Herbert Amry, Austria’s Ambassador to Greece, also confirmed that the Popular Front for the Liberation of Palestine-General Command, a breakaway faction of the Palestine Liberation Organization, headed by Ahmed Jibril will permit representatives of the International Red Cross, for the first time, to visit Shai and two other Israel Defense Force soldiers.

The latter, Nissim Salem and Yosef Grof, were known to be captives of Jibrils’ group. But Shai’s family had heard nothing of his fate nor did the IDF apparently know whether he was dead or alive.

Amry appeared at a press conference here today with Maj. Gen. Amos Yaron, head of the IDF manpower branch, former MK Shmuel Tamir who coordinates the government’s activities with respect to prisoner-of-war exchanges and another former MK, Arye Eliav, who, through contacts in the Austrian government, has obtained news of Israeli POWs captured in the Lebanon war.

Amry brought the families of the three soldiers letters, personal messages and photographs he had taken with each of the men at their places of captivity last week. He disclosed that the three Israelis were being held separately and had no contact with each other.
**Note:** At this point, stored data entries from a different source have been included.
DFT results

crystal	space group	theory	result	experiment
HgZnSe2	Pna2_1	r2SCAN+rVV10	calculated least direct gap 0.52 eV	-
MgFe2O4(001) slab	P4_122	the study of adsorption in HSE06+D4 (starting from r2SCAN's structures)	adsorption energy of H by HSE06+D4 -2.51 eV	-
Pr2SiO4Te	Pbcm	r2SCAN	volume 16 Å³/atom	volume 16.14 Å³/atom (diffraction)
Sc4ZrN4	I4/m	r2SCAN	bulk modulus 177 GPa	-
LuScPd	I4_1/amd	r2SCAN	density 8.49 g/cm³; energy above competing phases 8 meV/atom; cohesive energy 4.81 eV/atom; states at Fermi level 0.55 per eV per atom	-
Rb4Co2W2N7	P-1	r2SCAN	largest atomic moment 2.36 μB; magnetisation 0.04 T; lead of parallel spins over the best other order -97 meV per magnetic atom	-
Sc2ZrGa	Pnma	r2SCAN	largest atomic moment 0.51 μB; magnetisation 0.00 T; size of the spin polarisation at Fermi level 0.00 %; lead of parallel spins over the best other order -4 meV per magnetic atom	-
CdBe3Te4	Pmn21	HSE06	calculated least direct gap 2.73 eV	-
Fe6CoZn	P4/mmm	r2SCAN	largest atomic moment 2.94 μB; magnetisation 2.19 T; size of the spin polarisation at Fermi level 35 %; lead of parallel spins over the best other order 31 meV per magnetic atom	-
TiNi2Pt	Cmcm	r2SCAN	bulk modulus 227 GPa	-
LiIrPd3Zn3(11-23) slab	R-3m	r2SCAN	surface energy 1.7 J/m2	-
LaLu5Mg4Ga2HfGe3O24	C2	r2SCAN	volume 12 Å³/atom	-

formula; case; theory; remark; transition level below conduction band (+1/-1, between each charge's most stable site, counting only the hydride at -1) [eV]; transition level below conduction band (+1/-1, between each charge's most stable site) [eV]
H interstitial in low-density amorphous InGaZnO4 (4.75 g/cm³); realization no. 3 of the 168-atom cell; DFT-r2SCAN; "a learned potential made the glass; not checked against measurements; the RPA puts such levels lower in energy"; -0.74; -0.56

Compound; Space group; System; Functional; Remark; Result
EuSe2 (europium diselenide); P4/nmm; -; r2SCAN meta-GGA; -; energy of formation -1.58 eV/atom
carbon-doped GaAs with a dopant concentration of 10^20.7 cm⁻³, annealed at 550 °C after growth at 720 °C, an anion share of 0.75 and a hydrogen pressure of 10^−1 bar; -; -; VASP (PBEsol); -; "log10 of the holes per cm³ 19.46; acceptor level 0.0202 eV; log10 of the compensating charge per cm³ 20.2; supersaturation 1.84 eV"
beta-MgPd3; Pm-3m; interstitial H; r2SCAN meta-GGA; -; "binding energy of one added H atom 0.42 eV; volume that one added H atom takes up 2.8 Å³; change of the cell's net moment with one H atom added 0.00 μB"
Hf4 Na1 P5; R-3m; (0001) surface; r2SCAN meta-GGA; -; work function 1.65 eV
monoclinic LaPt2Ge2; P2_1/c; (001) surface; RPBE; -; "adsorption energy of C by RPBE 2.91 eV; adsorption energy of CH3 by RPBE 0.91 eV; adsorption energy of C less that of CH3 by RPBE 2.00 eV"
Al8 Cu4 Zr1; I4/mmm; -; BEEF-vdW; -; "density 4.80 g/cm³; states at Fermi level 0.35 per eV per atom"
Cl2 Mo2 Se1; Cmcm; -; r²SCAN+rVV10; -; computed band gap 1.06 eV
c-GaN with 10^16.3 cm⁻³ of Mg incorporated during growth (1200 °C, anion share 1, 10^−1 bar hydrogen) and a subsequent anneal at 900 °C; -; -; VASP (PBEsol); hydrogen from H2 or its compound with the anion, whichever gives it the lower chemical potential; acceptor level 0.127 eV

DFT results

- Ba2Ag3P (space group Pmm2): r²SCAN+rVV10 (remark: doubtful: it includes the strain energy of another functional's geometry) formation energy -0.51 eV/atom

compound  space group  theory  fractional contribution of the wave-like channel to κ_ph at T = 300 K (BTE, HSE06 force constants) [%]  lattice thermal conductivity anisotropy ratio κ_max/κ_min at 300 K (BTE, HSE06)  lattice thermal conductivity along the least conductive direction at 300 K (BTE, HSE06) [W/mK]  mode-averaged relative phonon linewidth ⟨Γ/ω⟩ (HSE06 + BTE, 300 K) [%]  directionally averaged HSE06 κ_L at 300 K [W/mK]
triclinic Hf₂KCs₃O₆  P1̄  Boltzmann equation in the hybrid HSE06  32.00  2.68  0.56  5.00  0.90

Computed values

Task: estimate the vdW-DF-C09 result for SiV2MoO10 (#81).
Answer: formation energy per atom -2.36 eV per atom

Calculations on Sn5HgSe6 (space group C2/m) with DFT-HSE06 (remark: doubtful: it includes the strain energy of another functional's geometry) yield a ΔHf of -0.34 eV per atom. Calculations on Mg2ScZrAu2Ag2 (space group P-4m2) with DFT-r2SCAN yield a unit cell dimension a of 4.754 angstrom, a unit cell dimension c of 6.608 angstrom, a theoretical density of 8.834 g cm⁻³ and a nearest-neighbor distance averaged over all atoms of 2.882 angstrom. Calculations on Li2CdSiS2Te2 (space group Fmm2) with DFT-r2SCAN yield a highest Γ-point phonon frequency of the simulation cell of 468.0 1/cm. With DFT-PBEsol, we obtain for CsKLi2Te2 (space group P4mm) a cell volume per atom of 32.1 Å^3/atom.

The envoy said he did not know the locations that he was taken to for the meetings except that they were in or near Damascus.

DIDN’T KNOW HE BECOME A FATHER

He said Shai, a tank soldier, looked remarkably fit after two years in prison. He was not aware that he was the father of a two-year-old daughter, his wife having given birth shortly after he was posted missing in Lebanon.

Tamir said Jibril’s group acknowledged that Shai was their prisoner only after many months of quiet diplomacy and trips by Amry between Damascus and Tel Aviv via his legation in Athens. He said the fact that about 120 PLO men, most of them members of Jibril’s group, are still held prisoner in Israel apparently decided Jibril to permit Red Cross visits and to admit that Shai was being held.

According to Amry, this development brings closer the start of negotiations for a POW exchange between Israel and the Jibril group. But Tamir predicted that the negotiations, when they do begin, will be long and difficult.

Gen. Yaron said that the IDF has sufficient intelligence data to refute reports from Beirut that an IDF Druze soldier, Samir Assad, was killed when the Israel Air Force and Navy bombarded terrorist bases on Anarib island off the northern Lebanese port of Tripoli a week ago.